During the first semester I taught school, I introduced the Confucius Institute organization to my students. However, I accidently pronounced “Confucius” as “Confusion”. One of my students raised his hand and asked, “Confusion organization? What organization is that?” I laughed when I realized what I did. I told him, “That is correct. Education should not be “Confusion” at all!” Every time I think back to that first semester three years ago, it makes me smile. I also had another student who transferred from a public school to our private school. She told me: “Teacher Chen, do you know why I transferred from my other school to here?” I shook my head with absolutely no clue. She said, “I made my decision because I observed your Chinese class on my shadow day. You were teaching students to make Chinese lanterns for Chinese New Year. Those beautiful lanterns and amazing characters guided me here.”
One of my students’ mom told me a story. Her son played the piano at home and started singing in Chinese. His grandparents thought the song was beautiful. They asked, “Is this the Chinese song you learned at school? It is so beautiful!” His sister, who goes to the same school and learned Chinese as well, replied “No. It’s just music with the Chinese numbers he learned.” Everybody laughed. His grandparents could not believe he was just singing the Chinese numbers to music. They kept insisting, “The song is just so beautiful!” The other cute thing that my students constantly complain about is that Chinese characters are hard to “draw”. I continually correct them that Chinese characters are “written” not “drawn”. Now students do not say “draw Characters” anymore. They realize Chinese characters are not only pretty pictures but also used as communication tools.
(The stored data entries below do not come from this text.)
PdS2Br6 (space group P-1), on the lattice of PdSe2Br6
functional: SevenNet-0+D3(BJ) (machine-learned potential)
remark: doubtful: it relaxed to a cell whose proportions differ from the given one's by over 8%
bulk modulus B: 7 GPa

Ba2Pt2Pd2As3 (space group I-4m2), on the lattice of Ba2Pt2Pd2P3
functional: PET-MAD-S 1.6 (machine-learned potential)
bulk modulus B: 136 GPa

SiGe (space group Pmma)
functional: PET-MAD-S 1.6 (machine-learned potential)
bulk modulus B: 78 GPa

rhombohedral Fr<sub>4</sub>ZnP<sub>2</sub> (space group R-3m, rhombohedral)
functional: DFT (PBEsol)
bulk modulus B: 15 GPa

hexagonal Sc<sub>3</sub>Ir<sub>2</sub>Mg<sub>3</sub> (space group P-62m, hexagonal)
functional: MACE-MPA-0 (machine-learned potential)
bulk modulus B: 83 GPa

rhombohedral Cd<sub>3</sub>SnSe<sub>2</sub>Te<sub>2</sub> (space group R3m, rhombohedral)
functional: PET-MAD-S 1.6 (machine-learned potential)
bulk modulus B: 53 GPa

hexagonal HgZnTe<sub>2</sub> (space group P6<sub>3</sub>mc, hexagonal)
functional: r2SCAN meta-GGA
bulk modulus B: 44 GPa

rhombohedral B<sub>3</sub>Al<sub>5</sub>As<sub>3</sub>Sb<sub>5</sub> (space group R3m, rhombohedral)
functional: r2SCAN meta-GGA
bulk modulus B: 71 GPa

Y3NbO7 (space group Cmcm)
functional: DFT (PBEsol)
bulk modulus B: 149 GPa

tetragonal CoIn<sub>2</sub>Ni<sub>9</sub> (space group P4/mmm, tetragonal)
functional: MACE-MPA-0 (machine-learned potential)
bulk modulus B: 168 GPa

Cu8Sn3 (space group C2/m)
functional: r2SCAN meta-GGA
bulk modulus B: 115 GPa

cubic Ca<sub>6</sub>Fe<sub>2</sub>O (space group Fm-3m, cubic)
functional: DFT (PBEsol)
bulk modulus B: 34 GPa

For our seventh and eighth graders, we introduced the 2016-2018 Chinese National TV show “Cheers, Science!” in a native language speaking environment. Students showed a great interest in watching this show. The students make their guess on the science subjects using their knowledge they learned in their regular science and math classes, then they confirm their answers with the show. The science subjects and experiments evoke the students’ greatest interest. It is an eye-opening experience. One of my students wrote me a card when he graduated that said, “Thank you for making China seem truly great to me.”
I appreciate that I have the opportunity to introduce Chinese to my students. I cannot wait to see what future years of teaching Chinese language have in store for me! I am sure there will be many more enlightening, humorous and heart-warming stories to tell!